If you don't have noticed it yet, I like to reuse hardware objects. This design brings new life to an old lcd alarm clock (but I bet it would work with LED types too). It is useful for a variety of purposes, from watering your flowers to (precisely) switch on the heating, the garden lights or even your christmas tree!

timer_sch.GIF (5641 byte)
The circuit cannot be simpler: the activating signal is picked up in parallel from the original buzzer (that can even be removed). When the alarm "sounds", the set/reset flip flop is SET.  The flip-flop output is also connected to the RESET input, through a 10Mohm x 1000uF delay network. This means that, after the delay time (about three hours on my prototype), the flip-flop resets itself. The daily timer  is then ready for a new activation. You can set any delay you like, from seconds to hours, simply adjusting the resistor and/or capacitor values.

Appliance status monitor

power monitor schematic (1586 byte)This simple circuit lights an LED when the connected circuit draws more than 3 A ac. At 220 volts, this means something more than 600W.
Replace the LED with an optocoupler and connect it to the PC serial or parallel port to monitor when an appliance or an industrial equipement is working (the output is a square wave at mains frequency)

PC monitor schematic  (1123 byte).app_moni.jpg (3160 byte)
The amperometric transformer (TA) on my prototype is a 200:1, 5A max. toridal transformer, originally made for current measurement. The primary (black wire on the left) had 2 turns, but I have wound a new one with 4 turns in order to increase sensitivity (it is the white wire on top).

Appliance priority switch

Here in Italy, the amount of mains power for most households is limited to 3 kW. With an hairdryer taking as much power as 1900W, I must check not to exceed the maximum power rating every time I switch on an electric appliance. Failing to do it may result in an unplanned walk out of the home, to restore the mains circuit breaker switch.

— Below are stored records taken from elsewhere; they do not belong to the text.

Estimates from a network trained on simulations:

Compound & Symmetry & Functional & Imaginary part of the relative permittivity at 633 nm \\
\hline
MgCu₂S₃ & Cc & ML-r²SCAN & 1 \\
La2ZrN3 & P-3m1 & ML-r²SCAN & 2 \\
SnLaIn₂ & P4/mmm & ML-r²SCAN & 20 \\
Nb6Zr5Ru & Immm & ML-r²SCAN & 24 \\
CoPt2Cu & P4/mmm & ML-r²SCAN & 24 \\
TaHfSrGe₂ & I4̄m2 & ML-r²SCAN & 15 \\
SnTeO & Pnma & ML-r²SCAN+rVV10 & 8 \\
Zn₅AgPd₄ & P4/mmm & ML-r²SCAN & 8 \\
PtInTa₂ & P4/mmm & ML-r²SCAN & 20 \\
Cu₅Mg₅Ca₂ & I4/mmm & ML-r²SCAN & 8 \\
Cu₅LaP₃ & Cmcm & ML-r²SCAN & 17 \\
Mg₂NbSiAg₂Pd & P4̄m2 & ML-r²SCAN & 18 \\
HfH₂ & I4/mmm & ML-r²SCAN & 18 \\
Ca3ScGa2Ni4Sn6 & Cmcm & ML-r²SCAN & 18 \\
CuAg₄Co & P4/mmm & ML-r²SCAN & 11 \\
Sc2Au2Si3 & Cmcm & ML-r²SCAN & 24 \\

Estimates, from a fitted model

# ML-estimated band gap energy [eV]
KTbTe4O10 (#133) | 3.69
Cd0.8Hg0.2BiSe2Br | 1.49
La0.94Eu0.06LuO3 | 4.73
Pb0.9Ba0.1TiO3 | 3.61
FCl | 3.67
AgInK2Br6 (#225) | 2.50
Ru2Rb3Br9 | 1.46
K3PSe0.1S3.9 | 3.32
crystal; space group; theory; remark; result
Ca4Sb2O; I4/mmm; ML-r²SCAN shifted to the HSE06 gap; -; refractive index at 589 nm (along c) 3.19
TbMg2NbN4; Pmn21; ML-r2SCAN meta-GGA; 4f levels left out; gap slope with pressure 15 meV/GPa
MgTiO3; Cmcm; ML-r²SCAN shifted to the HSE06 gap; -; Abbe number 21.0
CuCrNpP4; Imma; ML-r²SCAN+rVV10; -; net moment 0.001 μB per atom
Ca2Ti3ZnO9; Pm-3m; ML-r²SCAN + spin-orbit coupling; -; valence spin splitting 0.00 meV
Sr29Sm2O32; I4/mmm; ML-r²SCAN shifted to the HSE06 gap; -; efficiency of an ideal solar cell 0.5 μm thick by direct absorption 0.0 %
BaPt2Zn3; P6/mmm; ML-r2SCAN meta-GGA; -; mean interband ε2 from 800 to 2500 nm 31.0
PtTa2Se6; C2/m; ML-r²SCAN+rVV10; -; cohesive energy 5.16 eV/atom
Sr3InGaO6; R-3c; ML-r2SCAN meta-GGA; -; electron mass (along c) 0.32 m_e
K3YH6; P-1; ML-HSE06 hybrid DFT; -; net moment 0.000 μB per atom
ScGa3N4; Amm2; ML-r²SCAN, of the electrons alone, at long wavelengths; -; refractive index 2.44
Li2NpPuSe4; P2/m; ML-r2SCAN meta-GGA; -; distance to the next conduction band of its spin 0.02 eV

Machine-learning estimates

crystal; space group; theory; plasma frequency [eV]
Mg1 Pt2 Sn1 Sr1; No. 119; ML-r2SCAN; 5.2
Ba4 Ge1 Pd3 Pt9 Sn3; No. 99; ML-r2SCAN; 3.3
Au6 Ir1 Mg8 Pt1 Sr4; No. 8; ML-r2SCAN; 3.6
Ca6 Pd5 Ru2 Zn1; No. 166; ML-r2SCAN; 2.8
Al4 Pt6 Sr1; No. 187; ML-r2SCAN; 3.8
Au1 Si1; No. 63; ML-r2SCAN; 1.3
BiTe2S; Cmcm; ML-r²SCAN+rVV10; 6.2
Ir1 Sr1; No. 63; ML-r2SCAN; 3.5
B2 Co2 Pu1 Ru5 Sc4; No. 187; ML-r2SCAN; 2.3
Al1 Sc1 Zn4; No. 216; ML-r2SCAN; 6.0
Ag2 Ga2 Mg1 Zr1; No. 187; ML-r2SCAN; 4.1
Sc2HfZrN4; P2/m; ML-r2SCAN; 6.2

At the ML-r²SCAN with HSE06 band edges level, carbon on the antimony site in orthorhombic La2Ba3Sb4 (space group #62) (defect formation energy minimized over growth conditions) (remark: further charges may be stable) shows a defect formation energy E^f for a mid-gap Fermi level of 3.0 eV.
At the ML-HSE06+SOC level, In0.625Ga0.375As0.125P0.875/Al0.4375Ga0.5625As0.8125Sb0.1875 on a (001) In0.25Al0.75As substrate (remark: this method failed a lab check) shows a VBO (In0.625Ga0.375As0.125P0.875 relative to Al0.4375Ga0.5625As0.8125Sb0.1875) of -0.4 eV.
According to ML-r2SCAN meta-GGA, PdNiGe2 (space group P-3m1) has a formation energy per atom of -0.3 eV per atom.
According to ML-r²SCAN with HSE06 band edges, a CaAu5/BP (001) Schottky junction (remark: this method failed a lab check) has an n-type Schottky barrier height of 1.0 eV.
According to an ML model of the study of adsorption in HSE06+D4 (starting from r²SCAN's structures), tetragonal Al5Th7Ce7Si7N11(1 1 0) (space group #123) has an energy of adsorption of oxygen from D4-corrected HSE06 of -2.4 eV.
At the ML model of the study of a defect (r²SCAN, against HSE06's band edges) level, fluorine on the sulfur site in orthorhombic AlSm3S6 (space group #36) (remark: further charges may be stable) shows a defect formation enthalpy at mid-gap E_F under the growth conditions most favourable to the defect of 0.2 eV.
According to ML-r²SCAN+rVV10, non-crystalline Se-Zn (17 at.% Zn, balance Se) (remark: a learned potential made the glass) has an E-modulus of 17 GPa.
At the ML-r2SCAN meta-GGA level, the (10-1) surface of AgVTe2 (space group C2/m) shows a surface energy per unit area of 0.2 J/m².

Compound; Space group; Case; Theory; Remark; Formation energy with Fermi level at valence band top (charge 0) [eV]
Ba2 Bi1 O6 V1; P-1, No. 2; silicon at the vanadium position, Δμ at the growth limit of lowest defect ΔHf; ML-r²SCAN with HSE06 band edges; further charges may be stable; 1.33
SrZn2(AsO4)2; P21/c; I on O's site, in the growth that favours it most; ML-r²SCAN with HSE06 band edges; further charges may be stable; 2.53
ordered Mg0.25Cd0.75S; P-43m, No. 215; aluminum at the cadmium position, Δμ at the growth limit of lowest defect ΔHf; ML-r²SCAN+rVV10 with HSE06 band edges; further charges may be stable; 0.69
iridium diarsenide; P21/c, No. 14; sulfur at the arsenic position, Δμ at the growth limit of lowest defect ΔHf; ML-r²SCAN with HSE06 band edges; further charges may be stable; 0.86
NbRuSb; F-43m; Sn on Sb's site, in the growth that favours it most; ML-r²SCAN with HSE06 band edges; further charges may be stable; 0.77
Ag1 Ba1 Sc1 Se3; P21/m, No. 11; tungsten at the scandium position, Δμ at the growth limit of lowest defect ΔHf; ML-r²SCAN+rVV10 with HSE06 band edges; further charges may be stable; 1.48
schafarzikite-type MgSb2O4; -; interstitial hydrogen atom, Δμ at the growth limit of lowest defect ΔHf; ML-r²SCAN with HSE06 band edges; further charges may be stable; 1.95
lanthanum disulphide; P21/c, No. 14; chlorine at the sulfur position, Δμ at the growth limit of lowest defect ΔHf; ML-r²SCAN+rVV10 with HSE06 band edges; further charges may be stable; 1.11
Ge1 O6 S2; P21/c, No. 14; nitrogen at the oxygen position, Δμ at the growth limit of lowest defect ΔHf; ML-r²SCAN with HSE06 band edges; further charges may be stable; 3.09
Be1 Hg1 Se2; I-42d, No. 122; europium at the mercury position, Δμ at the growth limit of lowest defect ΔHf; ML-r²SCAN with HSE06 band edges; further charges may be stable; 1.10
YB3O6; P-1; Hf on Y's site, in the growth that favours it most; ML-r²SCAN+rVV10 with HSE06 band edges; further charges may be stable; 2.16
Co2 Ge3 S3; R-3, No. 148; gallium at the sulfur position, Δμ at the growth limit of lowest defect ΔHf; ML-r²SCAN with HSE06 band edges; further charges may be stable; 1.85
zinc orthosilicate; Pnma, No. 62; chlorine at the oxygen position, Δμ at the growth limit of lowest defect ΔHf; ML-r²SCAN with HSE06 band edges; further charges may be stable; 2.96
Sr2CaN2; Ibam; Yb on Ca's site, in the growth that favours it most; ML-r²SCAN+rVV10 with HSE06 band edges; further charges may be stable; 0.49
palladium diphosphide; C2/c, No. 15; selenium at the phosphorus position, Δμ at the growth limit of lowest defect ΔHf; ML-r²SCAN with HSE06 band edges; further charges may be stable; 1.00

priority switch schematic (3113 byte)

I use this priority switch to automatically remove power from appliance B when A is powered on. That is, A takes precedence over B, and the maximum power consumption is never execeeded.
One nice feature of this circuit is it does not require an external power supply, and it consumes nothing when not active.When current flows in the TA, the LED in the phototriac lits, and the triac turns on the relay disconnecting load B. Do NOT use a zero-crossing optotriac with this circuit.